#### EXCERPTED PASSAGE
Oktoberfest, Schmoktoberfest.

Let's play a little word association, hm?

I say "meow."
You say "cat."

I say "eraser."
You say "pencil."

I say "Oktoberfest."
You say "German beer drinking party."

You be wrong.

Oktoberfest is a fall carnival of sorts put on by EJ's school. This is in addition to the Halloween party and Walk-A-Thon, the difference being that Oktoberfest serves purely to put so-called Beta-Moms in their place.

A huge component of Oktoberfest is the pumpkin decorating contest. I know its huge because the weekly newsletter has been begging for entries since the middle of September. The rules state, and I quote "There are no rules! Families, have fun!"

Since I happen to be a pumpkin carver extraordinaire (I've won several contests with highly detailed carvings of famous people,) I told EJ to pick something, and I would carve it. She waited till the last minute, and couldn't make up her mind, so I had only about an hour this morning to produce a prize winning gourd.

Here's what I came up with:

Simple and recognizable, but impressive to elementary age kids, I figured. I thought he was kind of cute.

Oh the trouble my little Stewie would bring.
########
TASK TO COMPLETE –
Answer these from the excerpted passage on Oktoberfest.
(a) Who puts on the fall carnival?
(b) Since when has the weekly newsletter been begging for entries in the pumpkin decorating contest?
(c) About how much time did the narrator have this morning to produce the gourd?
#### DATASET EXTRACT
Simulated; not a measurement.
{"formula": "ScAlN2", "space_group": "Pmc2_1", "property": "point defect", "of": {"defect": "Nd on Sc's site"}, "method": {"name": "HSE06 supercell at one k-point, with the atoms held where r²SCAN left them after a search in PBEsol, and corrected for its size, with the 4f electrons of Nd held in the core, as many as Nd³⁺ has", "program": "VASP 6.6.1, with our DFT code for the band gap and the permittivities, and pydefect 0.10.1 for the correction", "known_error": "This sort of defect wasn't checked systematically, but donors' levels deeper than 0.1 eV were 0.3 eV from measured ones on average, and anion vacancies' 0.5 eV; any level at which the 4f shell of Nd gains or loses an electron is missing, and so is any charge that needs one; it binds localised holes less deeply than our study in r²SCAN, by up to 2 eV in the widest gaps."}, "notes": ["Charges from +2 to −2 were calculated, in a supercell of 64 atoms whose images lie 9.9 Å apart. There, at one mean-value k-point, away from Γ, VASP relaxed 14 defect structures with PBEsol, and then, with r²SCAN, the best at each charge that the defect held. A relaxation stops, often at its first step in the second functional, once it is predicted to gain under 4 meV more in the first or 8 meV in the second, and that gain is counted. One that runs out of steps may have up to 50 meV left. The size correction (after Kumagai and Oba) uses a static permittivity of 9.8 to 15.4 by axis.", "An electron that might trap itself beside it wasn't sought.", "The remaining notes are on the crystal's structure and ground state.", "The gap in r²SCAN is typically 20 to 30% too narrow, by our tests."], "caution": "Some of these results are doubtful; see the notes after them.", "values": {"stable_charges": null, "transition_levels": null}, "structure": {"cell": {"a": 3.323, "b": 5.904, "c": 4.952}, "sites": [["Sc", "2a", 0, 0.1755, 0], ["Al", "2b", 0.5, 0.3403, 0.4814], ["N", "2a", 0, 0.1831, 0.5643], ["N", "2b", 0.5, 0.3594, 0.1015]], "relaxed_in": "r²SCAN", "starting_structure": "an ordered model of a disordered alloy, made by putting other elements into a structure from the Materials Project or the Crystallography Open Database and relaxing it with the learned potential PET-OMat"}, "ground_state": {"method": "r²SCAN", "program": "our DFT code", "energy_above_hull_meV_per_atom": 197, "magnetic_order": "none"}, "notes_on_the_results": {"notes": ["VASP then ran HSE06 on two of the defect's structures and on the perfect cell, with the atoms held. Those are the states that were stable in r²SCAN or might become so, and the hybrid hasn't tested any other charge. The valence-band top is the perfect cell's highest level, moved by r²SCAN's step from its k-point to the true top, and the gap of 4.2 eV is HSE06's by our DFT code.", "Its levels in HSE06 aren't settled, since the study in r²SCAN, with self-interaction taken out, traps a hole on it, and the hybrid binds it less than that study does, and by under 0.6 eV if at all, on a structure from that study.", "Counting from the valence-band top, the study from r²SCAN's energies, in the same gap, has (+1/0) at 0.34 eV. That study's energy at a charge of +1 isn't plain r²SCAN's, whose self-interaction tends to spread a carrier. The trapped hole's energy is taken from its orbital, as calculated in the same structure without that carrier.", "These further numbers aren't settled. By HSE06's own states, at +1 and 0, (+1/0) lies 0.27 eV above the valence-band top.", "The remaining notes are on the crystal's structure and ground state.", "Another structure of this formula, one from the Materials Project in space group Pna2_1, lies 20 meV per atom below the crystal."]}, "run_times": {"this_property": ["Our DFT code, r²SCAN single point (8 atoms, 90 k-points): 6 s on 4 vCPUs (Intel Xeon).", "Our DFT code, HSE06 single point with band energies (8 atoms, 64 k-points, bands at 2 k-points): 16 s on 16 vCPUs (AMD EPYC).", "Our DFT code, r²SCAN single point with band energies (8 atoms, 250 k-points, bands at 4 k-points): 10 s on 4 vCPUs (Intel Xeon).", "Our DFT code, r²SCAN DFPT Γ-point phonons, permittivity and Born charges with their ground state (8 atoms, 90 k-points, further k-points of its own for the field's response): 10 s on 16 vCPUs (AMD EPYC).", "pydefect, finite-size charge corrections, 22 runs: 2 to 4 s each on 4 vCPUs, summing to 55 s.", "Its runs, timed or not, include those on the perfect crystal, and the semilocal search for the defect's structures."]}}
########
EXERCISE OUTPUT –
(a) EJ's school
(b) Since the middle of September
(c) Only about an hour